The operating system controls what sort of rendering engine or engines are available to a web browser. On Mac OS X one standard rendering engine is available and it uses sub-pixel rendering with antialiasing in the vertical direction. Rendering between browsers is thus fairly consistent. On Windows, which has multiple rendering engines, the default engine can either be set to greyscale or sub-pixel rendering; the setting depends on the version of Windows and which rendering engine a browser chooses. In Windows XP the system default is greyscale rendering—though this can be changed—but in Windows Vista and 7 the default is sub-pixel rendering. The only guarantee a web designer has is that users will see different renderings of type between versions of Windows, between browsers on Windows and between Windows and Mac OS X. As David Berlow, founder and typeface designer at The Font Bureau, points out, “The inconsistent behavior and appearance of fonts on the web are the result of competition between browsers and operating systems and not the font’s fault.”

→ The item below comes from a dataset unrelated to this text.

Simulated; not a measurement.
{"formula": "AgZn2AlTe4", "space_group": "I-42m", "property": "doping limits", "method": {"name": "r²SCAN+rVV10 supercells of the charged native defects, at one k-point, corrected for their size, and set against HSE06's band edges", "program": "VASP 6.6.1, with our DFT code for the band edges and the permittivity, and pydefect 0.10.1 for the correction", "known_error": "Where two crystals' limits differed by 0.75 eV or more, the one with the lower value had reached the higher measured carrier density in 26 of 26 p-type pairs, mostly against three oxides, and 36 of 47 n-type ones, and in wide gaps the limits can be too hopeful by 0.7 eV or more."}, "notes": ["The limits are from vacancies of Ag, Zn, Al and Te; interstitial Ag, Zn, Al and Te; the antisites Te on Ag, Te on Zn, Te on Al, Ag on Te, Zn on Te, Zn on Ag, Al on Te, Al on Ag, Al on Zn, Ag on Zn, Ag on Al and Zn on Al. Net charges are in brackets, with any spin. With its electrons paired, each is taken at its usual charges, or, if it has none, at growing charges of both signs, up to one that is too great for it, and beyond 4 only as far as its ions' full charges lead. Unpaired electrons are tried where one of those states has a level for them. A listed state needn't be the defect's stable one anywhere in the gap, and at a high charge may include carriers that the host traps beside it. The supercell has 48 atoms, and its images lie 11.5 Å apart. There, at one mean-value k-point, away from Γ, VASP relaxed 83 defect structures with PBEsol, and then, with r²SCAN+rVV10, each defect's best at each charge that it held. A relaxation stops, often at its first step in the second functional, once it is predicted to gain under 4 meV more in the first or 8 meV in the second, and that gain is counted. One that runs out of steps may have up to 50 meV left. The size correction (after Kumagai and Oba) uses a static permittivity of 10.0 to 10.1 by axis.", "A limit is the Fermi level at which the first of these native defects costs nothing, and says nothing of whether a dopant dissolves or is shallow.", "The remaining notes are on the crystal's structure and ground state.", "r²SCAN+rVV10 puts Cu's and Ag's filled d levels too high, so such a compound's gap is typically 0.6 to 1.1 eV too narrow, and can close.", "With spin–orbit coupling a gap in r²SCAN+rVV10 is usually too narrow, so it needn't be nearer the real one than the gap without."], "caution": "Some of these results are doubtful; see the notes after them.", "values": {"host_band_gap_eV": 2.08, "p_type_limit_above_valence_band_eV": 0.26, "n_type_limit_below_conduction_band_eV": 0.97, "growth_for_these_limits": "the best for each doping"}, "structure": {"cell": {"a": 6.202, "c": 12.129}, "sites": [["Ag", "2a", 0, 0, 0], ["Zn", "4d", 0, 0.5, 0.25], ["Al", "2b", 0, 0, 0.5], ["Te", "8i", 0.2406, 0.2406, 0.3719]], "relaxed_in": "r²SCAN+rVV10", "starting_structure": "a calculated one, made by putting other elements into a structure from the Materials Project or the Crystallography Open Database and relaxing it with the learned potential PET-OMat"}, "ground_state": {"method": "r²SCAN+rVV10", "program": "our DFT code", "energy_above_hull_meV_per_atom": 5, "magnetic_order": "none"}, "notes_on_the_results": {"notes": ["Aligned by the mean electrostatic potential, HSE06's valence-band top lies 0.29 eV below r²SCAN+rVV10's, and its conduction-band bottom 0.18 eV above r²SCAN+rVV10's, whose gap is 1.61 eV with the supercell's settings. These values leave out spin–orbit coupling, which narrows the ground state's gap by 0.22 eV. The chemical potentials are bounded by the crystal's competing phases, calculated in our DFT code with r²SCAN+rVV10 at 0 K. Any lower form of its own formula is ignored. These energies put the crystal 5 meV per atom above its competing phases of other formulas, which is within the functional's error, so it is taken as level with them, which narrows the chemical potentials' range or fixes them.", "p-type limit: 0.26 eV, counted from the valence-band top into the gap. With the Fermi level there, Zn on Ag (+) costs nothing. By HSE06's edges that is too near the edge to tell whether p-type doping is hindered. This is with chemical potentials, counted from the elements at 0 K, of −0.12 eV for Ag, −1.07 eV for Zn, −1.47 eV for Al and 0.00 eV for Te, in equilibrium with elemental Te, solid ZnTe from the Materials Project, solid AgAlTe₂ from the Materials Project and solid Ag₂Te from the Materials Project.", "In that growth, with the Fermi level at the valence-band top, the formation energies, in the order in which the donors would pin it, are −0.26 eV for Zn on Ag (+), −0.23 eV for Al on Zn (+), 0.10 eV for Al on Ag (2+), 0.38 eV for interstitial Ag (+), 1.07 eV for interstitial Zn (2+), 1.78 eV for Te on Ag (3+), 1.19 eV for Te on Zn (2+), 1.80 eV for interstitial Al (3+), 1.34 eV for Te on Ag (2+, spin 1/2), 1.99 eV for the Te vacancy (2+), 1.06 eV for Te on Al (+), 1.19 eV for Te on Zn (+, spin 1/2), 2.43 eV for interstitial Al (2+, spin 1/2), 1.24 eV for Te on Ag (+), 4.22 eV for Al on Te (3+), 3.24 eV for Zn on Te (2+), 1.67 eV for Al on Ag (+, spin 1/2), 2.18 eV for interstitial Zn (+, spin 1/2), 4.37 eV for Al on Te (2+, spin 1/2), 2.28 eV for Ag on Te (+), 3.13 eV for the Te vacancy (+, spin 1/2), 3.61 eV for Zn on Te (+, spin 1/2) and 4.50 eV for Al on Te (+). Where a defect costs more at a greater charge, by these energies it never takes that charge with the Fermi level in the gap. Zn on Ag (+) has 4 Te at 2.68 Å, where Ag had 4 Te at 2.76 Å.", "n-type limit: 0.97 eV, counted from the conduction-band bottom into the gap. With the Fermi level there, the Ag vacancy (−) and Ag on Zn (−) cost nothing. This is with chemical potentials, counted from the elements at 0 K, of 0.00 eV for Ag, −0.75 eV for Zn, −0.95 eV for Al and −0.32 eV for Te, in equilibrium with elemental Ag, solid ZnTe from the Materials Project and solid AgAlTe₂ from the Materials Project.", "In that growth, with the Fermi level at the conduction-band bottom, the formation energies, in the order in which the acceptors would pin it, are −0.97 eV for the Ag vacancy (−), −0.97 eV for Ag on Zn (−), −0.95 eV for Zn on Al (−), −1.52 eV for the Zn vacancy (2−), −1.09 eV for Ag on Al (2−), −1.13 eV for the Al vacancy (3−), −0.44 eV for the Al vacancy (2−, spin 1/2), −0.09 eV for Ag on Al (−, spin 1/2), 0.12 eV for the Zn vacancy (−, spin 1/2), 1.94 eV for the Te vacancy (3−, spin 1/2), 1.38 eV for the Te vacancy (2−), 2.68 eV for Ag on Te (3−), 3.92 eV for Zn on Te (4−), 3.30 eV for interstitial Te (3−, spin 1/2), 3.45 eV for Al on Te (3−), 3.50 eV for Zn on Te (3−, spin 1/2), 2.42 eV for interstitial Te (2−), 2.47 eV for Ag on Te (2−, spin 1/2), 2.96 eV for Al on Te (2−, spin 1/2), 3.05 eV for Zn on Te (2−), 1.87 eV for the Te vacancy (−, spin 1/2), 2.12 eV for Ag on Te (−), 2.85 eV for interstitial Te (−, spin 1/2), 3.16 eV for Al on Te (−) and 3.16 eV for Zn on Te (−, spin 1/2). Where a defect costs more at a greater charge, by these energies it never takes that charge with the Fermi level in the gap. Around the Ag vacancy (−), its 4 nearest Te (at first 2.76 Å away) move about 0.2 Å inwards.", "Te on Zn (4+), Te on Zn (3+), Te on Al (3+), Te on Al (2+), Ag on Te (3+), Ag on Te (2+), Zn on Te (4+), Zn on Te (3+), Al on Te (5+) and Al on Te (4+) are left out, since each doesn't hold that charge here, and takes electrons from the valence band or from distant atoms. Whether a defect holds a charge was tested only in PBEsol or r²SCAN, so a state that is left out might be held with the Fermi level between r²SCAN's band edge and HSE06's. The p-type limit lies beyond r²SCAN's own band edge, so such a state could pin the Fermi level sooner. A hole or an electron in a wide orbital that is made of a band's own states is taken to move with that band's edge from r²SCAN to HSE06. The formation energies above include that change, which is 0.29 eV for the Zn vacancy (−, spin 1/2)."]}, "run_times": {"this_property": ["Our DFT code, r²SCAN single point, 2 runs (8 atoms): 8 s (36 k-points) and 14 s (200 k-points) on 4 vCPUs (Intel Xeon 6975P-C).", "Our DFT code, r²SCAN single point with band energies, 3 runs (8 atoms): from 8 s (36 k-points, bands at 13 k-points) to 22 s (36 k-points, bands at 49 k-points) on 4 vCPUs, summing to 38 s.", "Our DFT code, HSE06 single point with band energies (8 atoms, 75 k-points, bands at 2 k-points): 61 s on 16 vCPUs (Intel Xeon).", "Our DFT code, r²SCAN DFPT Γ-point phonons, permittivity and Born charges with their ground state (8 atoms, 75 k-points, 7×7×7 k-mesh for the density and further k-points of its own for the field's response): 3.4 min on 4 vCPUs (Intel Xeon 6975P-C).", "pydefect, finite-size charge corrections, 134 runs: 2 to 4 s each on 4 vCPUs, summing to 5.2 min.", "Its runs, timed or not, include those on the perfect crystal, and any on an element, but not those behind its hull of competing phases."]}}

Left: An example of ClearType rendering. The rendering engine gains triple the horizontal resolution using knowledge of how the brain sees color to set the appropriate color value for each sub-pixel. Right: Gustavo Ferreira’s Elementar typeface family works as parametric system, allowing a designer to choose the width and pixel size that best suits the design. To aid in choosing from an array of thousands of fonts, Typotheque, the publisher of Elementar, offers an iPad application that allows a designer to play with different choices on the screen.
The last piece of the puzzle of how type is displayed on screen is hinting. To assist the rendering engine in the tricky business of fitting type to the screen grid—especially at small sizes—a designer can give instructions about how outlines should appear to the rendering engine. On Mac OS X most hints are ignored by the renderer, so hinting is done mostly for Windows. Hinting for TrueType outlines, the most common format for screen fonts, gives direct control to a designer for how things are dis-played. The hinting instructions are made in a programming language with exacting control over how outlines are grid fit. Though powerful, this level of control means hinting can be a lengthy process; each character in a font needs to be looked at in every size the designer wants to hint. Kris Sowersby, owner and typeface designer at the Klim Type Foundry, draws a comparison to printing, saying, “How a typeface looks determines how a typeface works. If it looks good, then it’s working. And when I say ‘looks good’ I mean how the letterforms look in the medium. For example, bad printing will ruin the best typeface. In a similar way, bad hinting will ruin a typeface for screen. Historically there is little a type designer can do to mitigate the effects of bad printing. But now, with screen technologies, we are in a better position to ensure our type looks good in that medium.”